Amazon’s upcoming Kindle tablet may have cracked one of the toughest nuts facing companies hoping to compete with Apple’s lean, mean iPad supply machine: cost. The Internet retailer may rely heavily on the cloud to store ebooks, as well as stream music and video, weekend reports suggest.
The $250 Amazon Kindle device is expected to be released later this month, providing consumers access to the firm’s Cloud Player and Prime Video Services. Now it appears Kindle Tablet users will be able to store documents, ebooks, music and video on the cloud, rather than in the device’s small amount (a rumored 6GB) of flash memory. Amazon recently referred to “Pdocs_Archival_Support” as well as “Prime ebooks” via the company’s “Manage Your Kindle” page, according to The Digital Reader.
The only question is whether Amazon can obtain for its tablet the same free cellular service found in its Kindle 3G ereader. The strong cloud presence could set the Kindle tablet apart from the many iPad competitors, but could also be the weakest link in Amazon’s strategy to upset Apple’s current dominance.
3 responses to “Amazon’s Kindle Tablet Will Compete With iPad By Relying Heavily On The Cloud”
Current Kindles use hardly any data at all, which is how they get away with free service.
A real tablet OS means heavy data use.
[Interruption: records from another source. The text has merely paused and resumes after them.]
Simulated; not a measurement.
{"formula": "CdCl2", "space_group": "R-3m", "property": "Seebeck coefficient against doping and temperature", "of": {"carriers": "holes"}, "method": {"name": "Boltzmann equation at a constant relaxation time, on r²SCAN's bands with spin–orbit coupling and without rVV10", "program": "The DFT code and BoltzTraP2 26.3.1", "known_error": "In our only tests with gaps over 1 eV in r²SCAN, on three oxides and TiCoSb, whose gaps reach 2.2 eV, it fell short of all 14 measured coefficients, typically by a third."}, "notes": ["BoltzTraP2 interpolated the bands from 267 k-points that symmetry leaves distinct, and misses further points near the edges by about 1 meV.", "Each mass is that of one parabolic band with as many holes and the same conductivity or Seebeck coefficient.", "The values without an axis are for grains of all orientations side by side.", "While one sign of carrier conducts, the coefficient depends on how the relaxation time changes with energy, and not on its length. The second set of values has scattering in proportion to the density of states, which in doped crystals missed measurements by more, nearly always falling short, and sometimes had the wrong sign.", "Doping only moves the Fermi level in the static crystal's bands, which is crude at 10²¹ per cm³. Phonon drag and polarons are left out, and whether the crystal can be so doped or so heated isn't calculated.", "The remaining notes are on the crystal's structure and ground state.", "The gap of a halide in r²SCAN+rVV10 is typically 25 to 35% too narrow, by our tests."], "caution": "Some of these results are doubtful; see the notes after them.", "values": {"net_doping_per_cm3": [1e+18, 1e+19, 1e+20, 1e+21], "seebeck_coefficient_microvolt_per_K": {"300 K": [786, 588, 390, 195], "600 K": [858, 660, 461, 265], "900 K": [894, 696, 497, 299]}, "seebeck_coefficient_with_scattering_by_density_of_states_microvolt_per_K": {"300 K": [745, 547, 350, 163], "600 K": [823, 625, 427, 231], "900 K": [871, 673, 475, 279]}, "seebeck_coefficient_by_axis_microvolt_per_K": {"a": {"300 K": [792, 593, 395, 201], "600 K": [868, 670, 471, 275], "900 K": [904, 706, 508, 310]}, "c": {"300 K": [782, 584, 386, 190], "600 K": [848, 650, 452, 254], "900 K": [883, 684, 486, 288]}}, "conductivity_over_relaxation_time_1e18_per_ohm_m_s": {"300 K": [0.016, 0.16, 1.6, 15], "600 K": [0.013, 0.13, 1.3, 13], "900 K": [0.011, 0.11, 1.1, 11]}, "conductivity_over_relaxation_time_by_axis_1e18_per_ohm_m_s": {"a": {"300 K": [0.011, 0.11, 1.1, 11], "600 K": [0.0097, 0.097, 0.97, 9.5], "900 K": [0.0086, 0.086, 0.86, 8.5]}, "c": {"300 K": [0.026, 0.26, 2.6, 25], "600 K": [0.02, 0.2, 2.0, 19], "900 K": [0.016, 0.16, 1.6, 16]}}, "fermi_level_below_the_valence_band_top_eV": {"300 K": [-0.17, -0.11, -0.05, 0.01], "600 K": [-0.4, -0.28, -0.17, -0.04], "900 K": [-0.65, -0.47, -0.29, -0.11]}, "conductivity_mass_in_electron_masses": {"300 K": [1.8, 1.8, 1.8, 1.8], "600 K": [2.1, 2.1, 2.1, 2.2], "900 K": [2.5, 2.5, 2.5, 2.6]}, "seebeck_mass_in_electron_masses": {"300 K": [9.7, 9.7, 9.6, 9.2], "600 K": [8.4, 8.4, 8.4, 8.2], "900 K": [7.4, 7.4, 7.4, 7.3]}, "highest_power_factor_over_relaxation_time_1e10_W_per_m_K2_s": {"300 K": 59, "600 K": 90, "900 K": 98}, "doping_at_that_power_factor_per_cm3": {"300 K": 1e+21, "600 K": 1e+21, "900 K": 1e+21}, "seebeck_coefficient_at_that_power_factor_microvolt_per_K": {"300 K": 195, "600 K": 265, "900 K": 299}, "gap_of_these_bands_eV": 4.15}, "structure": {"cell": {"a": 3.833, "c": 17.45}, "sites": [["Cd", "3a", 0, 0, 0], ["Cl", "6c", 0, 0, 0.2511]], "relaxed_in": "r²SCAN+rVV10", "starting_structure": "a measured one from the Crystallography Open Database"}, "ground_state": {"method": "r²SCAN+rVV10", "program": "dft", "energy_above_hull_meV_per_atom": 0, "magnetic_order": "none"}, "notes_on_the_results": {"notes": ["The bands have a gap of 4.15 eV, against a gap of 4.16 eV without spin–orbit coupling.", "Within 0.3 eV of their top, the valence bands have maxima at the zone-boundary point k = (0, 0.5, 1) (3 valleys), at the zone-boundary point k = (0, 0, 1.5) (one valley, 0.09 eV lower), at the zone-boundary point k = (0, 0.5, 1) (3 valleys, 0.11 eV lower), at the zone-boundary point k = (0, 0, 1.5) (one valley, 0.13 eV lower) and further off at other points. Here k is in the reciprocal axes of the conventional cell. Valleys with a barrier of under 15 meV between them count as one.", "The highest power factor is sought among the dopings of 10¹⁷ to 10²¹ per cm³ that give the coefficient the carriers' own sign, and leave the Fermi level within 0.5 eV of the gap. At 300, 600 and 900 K it is still rising at one of those limits."]}, "run_times": {"this_property": ["r²SCAN single point, 2 runs (3 atoms): 4 s (196 k-points) and 5 s (500 k-points) on 4 vCPUs (AMD EPYC).", "r²SCAN single point with band energies, 2 runs (3 atoms, 196 k-points): 4 s (bands at 9 k-points) and 7 s (bands at 98 k-points) on 4 vCPUs (AMD EPYC).", "r²SCAN+SOC single point with band energies, 2 runs (3 atoms, 196 k-points): 7 s (bands at 22 k-points) and 10 s (bands at 58 k-points) on 4 vCPUs (AMD EPYC).", "r²SCAN+SOC single point with band energies (3 atoms, 196 k-points, bands at 227 k-points): 7 s on 16 vCPUs (AMD EPYC).", "BoltzTraP2, band interpolation and Boltzmann transport (3 atoms, 6 bands, 267 irreducible k-points): 10 s on 4 vCPUs (Intel Xeon).", "BoltzTraP2, band interpolation and search for valleys (3 atoms, 6 bands, 267 irreducible k-points): 5 s on 4 vCPUs (Intel Xeon).", "Together these used 5.3 vCPU-minutes."]}}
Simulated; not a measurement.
{"formula": "Hf2Ti3TaN6", "space_group": "C2/m", "property": "optical response and colour of a metal", "method": {"name": "r²SCAN", "program": "dft", "known_error": "In our tests on 21 metals, its reflectance near 633 nm missed the measured one by 4 percentage points in the median, but by 19 to 28 in copper, TiN and AuAl₂, and in an earlier test by 38 in VN."}, "notes": ["The spectrum is that of independent particles, without local fields or spin–orbit coupling. The free electrons' damping isn't calculated, but taken as 0.1 eV. The transitions between bands are smeared by 0.1 eV, and their lifetimes, which would smooth peaks and dips, are left out.", "A reflectance is a flat surface's at normal incidence, and the colour is that of its mirror reflection in daylight. They and ε are means over polarisations. The film is free-standing and has that mean ε, and the sunlight is AM1.5G. The sphere is far smaller than the wavelength, and a value for a range is a mean over photon energy.", "The lowest plasmon is taken as the first energy at which ε₁ rises through zero with an ε₂ under 2, or under 5 if that zero is sharp. The strongest peak of energy loss can lie far higher. Over 8 eV ε₁ often grazes zero, so the plasmon can be many eV wide, and another zero could have counted. Its energy hasn't been tested against measurement."], "structure": {"cell": {"a": 5.361, "b": 9.292, "c": 5.327, "beta": 109.51}, "sites": [["Hf", "4g", 0, 0.1659, 0], ["Ti", "2c", 0, 0, 0.5], ["Ti", "4h", 0, 0.3376, 0.5], ["Ta", "2b", 0, 0.5, 0], ["N", "4i", 0.2537, 0, 0.2597], ["N", "8j", 0.2485, 0.1666, 0.7419]], "relaxed_in": "r²SCAN", "starting_structure": "a calculated one from the Alexandria database"}, "values": {"unscreened_plasma_energy_of_free_electrons_eV": 7.07, "least_unscreened_plasma_energy_over_polarisations_eV": 6.65, "polarisation_of_plasmon_and_onset": "in the direction in which the crystal conducts best", "lowest_plasmon_eV": 15.65, "interband_onset_eV": null, "reflectance_percent": {"450 nm": 55, "550 nm": 80, "633 nm": 87, "650 nm": 88}, "permittivity_at_633_nm": {"ε1": -14, "ε2": 4.0}, "interband_ε2": {"0.5 eV": 90, "0.75 eV": 32, "1 eV": 16, "1.25 eV": 8.9, "1.5 eV": 5.7, "2 eV": 3.2, "3 eV": 2.6, "5 eV": 4.6}, "plasmonic_quality_−ε1/ε2_at_633_nm": 3.5, "colour_CIELAB": {"L*": 91, "a*": -2, "b*": 20, "C*": 21}, "sunlight_absorbed_by_an_opaque_piece_percent": 19, "daylight_through_a_10_nm_film_percent": 57, "width_of_hyperbolic_range_eV": 0.0, "absorption_of_a_small_sphere_in_water_um2_per_um3": {"400 to 700 nm": 49, "700 to 1350 nm": 1.5}, "mean_interband_ε2_from_800_to_2500_nm": 24}, "ground_state": {"method": "r²SCAN", "program": "dft", "energy_above_hull_meV_per_atom": 80, "magnetic_order": "none"}, "notes_on_the_results": {"notes": ["The free electrons' plasma energy is 7.07 eV (7.6 at 10° from c, 7.0 at 30° from a and 6.7 along b). The plasmon is given for light polarised in the direction in which the crystal conducts best. That polarisation's ε₁ first rises through zero at 3.32 eV, but with an ε₂ of 2.3 that is too damped to count as a plasmon. With such a loss a zero counts only if its width is under a fifth of its energy, and this one's width is 0.83 eV. The lowest zero that is sharp, or has little loss, is the plasmon at 15.65 eV.", "For light polarised in the direction in which the crystal conducts best, the ε₂ of the transitions between bands is already over 1 at 0.3 eV, the lowest energy that is looked at, so no onset is given. A clear window, in which it stays under 1 just above the plasmon, is looked for only where the plasmon lies under 5 eV.", "At 633 nm, depending on the polarisation, the reflectance runs from 86 to 89%, a contrast of 3 points.", "Between 0.5 and 5 eV, a small sphere of it in water absorbs with its most prominent peak at 2.73 eV, where its cross-section for each volume is 99 μm² per μm³ and ε is −3.8 + 2.7i for the polarisation that absorbs most. The sphere's plasmon needs ε₁ near −3.5 and a small ε₂.", "From 3.19 eV to 3.34 eV, ε₁ is negative for one polarisation and positive for another. But to count as hyperbolic it has to be larger in size than ε₂ in both, and no such range is 0.05 eV wide. Within that stretch it comes nearest at 3.29 eV, where ε is −0.33 + 2.2i perpendicular to the ab plane and 0.44 + 3.1i along b."]}, "run_times": {"this_property": ["r²SCAN single point with independent-particle optics (12 atoms, 8×8×8 k-mesh, 141 bands, k·p interpolation between the k-points): 65 s on 16 vCPUs (AMD EPYC)."]}}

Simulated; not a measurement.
{"material": "amorphous Ta₄₀Al₃₁Hf₂₉ oxide", "nominal_atomic_percent": {"Al": 10.18, "Hf": 9.52, "O": 67.16, "Ta": 13.14}, "how_its_cells_were_made": "The learned potential PET-MAD-S 1.6 cooled 6 melts of about 103 atoms (starting temperature 4200 to 4500 K) at 93 to 99 K/ps, with its pressure corrected to DFT's, to 45% of their starting temperature, and then to 300 K in a few ps. VASP, in r²SCAN+rVV10 without spin, then relaxed each glass's atoms and volume at 0 K. Springs kept the hot anions from pairing. So fast a quench leaves more disorder than a real glass has, and the composition may really crystallise or unmix.", "cell": "Number 5 of 6. One cell's values scatter about the glass's.", "atoms_in_the_cell": {"Al": 10, "Hf": 10, "O": 70, "Ta": 14}, "structure": {"method": "A learned potential's quench, last relaxed in r²SCAN+rVV10 by our DFT code.", "cubic_cell_side_angstrom": 11.052, "positions_angstrom": {"Al": [[9.6, 0.51, 9.69], [8.22, 4.8, 2.35], [2.47, 2.42, 5.84], [4.25, 6.0, 10.0], [0.99, 10.06, 8.4], [3.91, 2.3, 3.14], [0.94, 0.6, 3.64], [5.59, 1.88, 0.27], [7.67, 6.66, 5.92], [2.39, 4.52, 8.15]], "Hf": [[3.14, 3.55, 0.37], [1.87, 7.64, 6.86], [9.58, 1.69, 2.0], [3.68, 10.69, 4.82], [3.6, 1.27, 8.38], [8.54, 8.12, 3.4], [10.93, 9.95, 0.62], [9.91, 9.75, 5.66], [5.13, 6.93, 1.96], [1.38, 8.24, 3.4]], "O": [[10.49, 6.81, 10.91], [2.71, 6.06, 7.5], [0.71, 2.62, 5.83], [7.51, 3.15, 8.23], [6.95, 2.92, 10.95], [6.9, 9.17, 8.91], [4.79, 7.52, 9.21], [8.02, 0.68, 9.0], [2.04, 10.08, 3.77], [4.54, 2.45, 1.51], [0.08, 6.97, 7.71], [6.77, 1.37, 5.45], [9.44, 0.38, 0.36], [4.73, 6.16, 5.6], [8.1, 10.01, 4.02], [8.21, 6.24, 7.67], [0.85, 8.35, 1.46], [4.36, 10.4, 9.36], [4.45, 5.53, 0.63], [2.23, 8.77, 8.58], [4.35, 8.37, 0.67], [0.41, 4.69, 3.95], [5.09, 3.06, 4.24], [6.39, 7.68, 6.77], [8.7, 10.92, 6.77], [7.97, 7.25, 9.97], [9.05, 2.46, 6.04], [8.09, 5.15, 0.57], [2.65, 3.63, 2.47], [9.33, 8.77, 1.35], [0.44, 9.38, 6.84], [5.61, 9.92, 5.01], [6.71, 7.4, 4.23], [11.01, 2.13, 3.38], [1.89, 0.45, 8.47], [4.21, 8.16, 3.43], [10.67, 10.14, 9.55], [1.95, 9.95, 10.97], [7.19, 5.04, 5.41], [4.85, 0.59, 3.37], [1.82, 6.89, 4.87], [6.08, 5.44, 9.36], [10.42, 1.93, 9.14], [10.85, 0.11, 4.86], [8.93, 7.78, 5.42], [7.67, 1.19, 2.62], [6.53, 5.12, 2.73], [0.64, 4.43, 8.57], [9.42, 4.55, 9.48], [10.07, 4.86, 6.14], [10.03, 3.05, 0.63], [0.2, 0.19, 2.05], [3.46, 8.86, 5.98], [1.67, 2.4, 10.65], [9.14, 6.32, 2.53], [3.32, 4.58, 9.63], [10.58, 8.64, 3.86], [6.19, 0.26, 0.09], [2.55, 7.05, 10.41], [2.55, 1.48, 4.09], [5.79, 0.96, 7.92], [2.89, 2.97, 7.54], [1.91, 6.43, 2.31], [4.32, 2.18, 10.11], [7.04, 7.65, 1.61], [3.48, 0.92, 6.29], [8.97, 3.48, 3.2], [2.88, 4.04, 5.18], [4.17, 5.62, 3.27], [1.23, 4.73, 0.32]], "Ta": [[3.33, 9.0, 10.25], [8.68, 7.07, 0.62], [10.08, 5.51, 7.82], [2.24, 5.05, 3.79], [7.52, 4.21, 9.78], [5.61, 4.82, 4.4], [6.3, 10.87, 9.35], [10.38, 3.32, 4.82], [7.82, 1.53, 7.05], [6.71, 0.3, 3.95], [5.02, 7.96, 5.14], [0.08, 3.28, 10.18], [1.18, 6.59, 0.54], [6.62, 7.32, 8.62]]}}, "density": {"method": "The volume that VASP's r²SCAN+rVV10 gave after the learned potential's quench.", "known_error": "It was 4% from the measured density (root mean square) in 45 oxide glasses and dense films.", "g_per_cm3": 7.02}, "thermal_conductivity": {"method": "Calculated by the harmonic theory of Allen and Feldman, in r²SCAN+rVV10 without spin, by our plane-wave PAW DFT code. That relaxed the cell's atoms again at its volume, to 0.003 eV/Å, and found its force constants by perturbation theory, at 500 eV and Γ. They were interpolated to 4×4×4 wavevectors, with the long-ranged forces of the Born charges. A mode's diffusivity sums its couplings to the others by the heat flux, and we gave that sum's delta function a Gaussian's standard deviation of 1.1 meV, which is four spacings of the lower half of the modes. The modes have Bose–Einstein statistics, and the structure is frozen at every temperature. Anharmonicity, the long free paths of sound waves, any electrons' heat and a film's interfaces are left out.", "known_error": "It usually reads low, and it failed its check on films. For about 55 bulk oxide glasses at room temperature, it gave a median 0.8 of the measured value, and 0.65 to 1.1 for eight in ten. About a quarter of those were measured as diffusivities, which we multiplied by our own heat capacities. For 19 oxide and nitride films the median was 0.8 too, but that range was 0.5 to 1.6, and it predicted the changes between one laboratory's films no better than assuming none. In–Zn and In–Ga–Zn oxides read 0.45 to 0.75, and no oxide of Hf or Zr could be checked. Other temperatures are nearly unchecked, and the cold values can be much lower still, as Si₃N₄'s was at 100 K.", "at_300_k_w_per_m_k": 0.732, "along_x_y_and_z_at_300_k_w_per_m_k": [0.719, 0.756, 0.721], "by_temperature_w_per_m_k": {"100 K": 0.357, "150 K": 0.493, "200 K": 0.596, "250 K": 0.674, "300 K": 0.732, "400 K": 0.81, "500 K": 0.855, "600 K": 0.884}}, "dielectric_response": {"method": "Perturbation theory in r²SCAN+rVV10 by our DFT code, on a shifted 2×2×2 mesh, with the ions' part from the harmonic modes at Γ. One soft mode can dominate that part in a cell.", "known_error": "These weren't themselves checked against measurements. In 356 oxide cells both constants were a median 2% above those of a method in VASP, whose static constant erred by about 25% against measured oxides. That one was 1.6 to 1.8 times too high for five of nine films with much La or Zr, and only 0.4 to 0.6 of the four highest measured constants, those of Nb₂O₅, SrTa₂O₆, LaLuO₃ and a bismuth borate.", "electronic_dielectric_constant": 3.84, "static_dielectric_constant": 14.7, "mean_born_charges_e": {"Al": 3.06, "Hf": 4.87, "O": -2.29, "Ta": 5.81}}, "run_times": ["r²SCAN+rVV10 relaxation, perturbation theory with a field and Allen–Feldman sums in our DFT code (104 atoms): 589 s on 16 vCPUs (AMD EPYC)."]}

I don’t see how they could arrange a free data service on that unless it is ad supported or some such.
no, the “only question” is how much longer we have to listen to all this stupid hype about the Amazon tab’s competition with the iPad. which it clearly in fact does not. it certainly does compete with the Nook Color (and a new version coming soon), and every other 7″ Android tab, all of which are gravitating to the < $300 price level finally*. its forked version of Android 2.x certainly competes with all the Android tabs running Froyo 2.2 (not the Android tablet version). its app store and cloud services certainly do compete directly with Google’s versions of the same things for the Android user market. and last but not least, its ‘shopping appliance’ features (assuming it has a bar code scanner) certainly would compete with every brick-and-mortar retail store everywhere.
but that’s it. these are all niche market segments, not the iPad market.
*even the almost-year old 7″ Galaxy tab that was launched with 2 million shipped @ $600 can now be bought – on Amazon of course – for $280. still plenty of stock left after 10 months.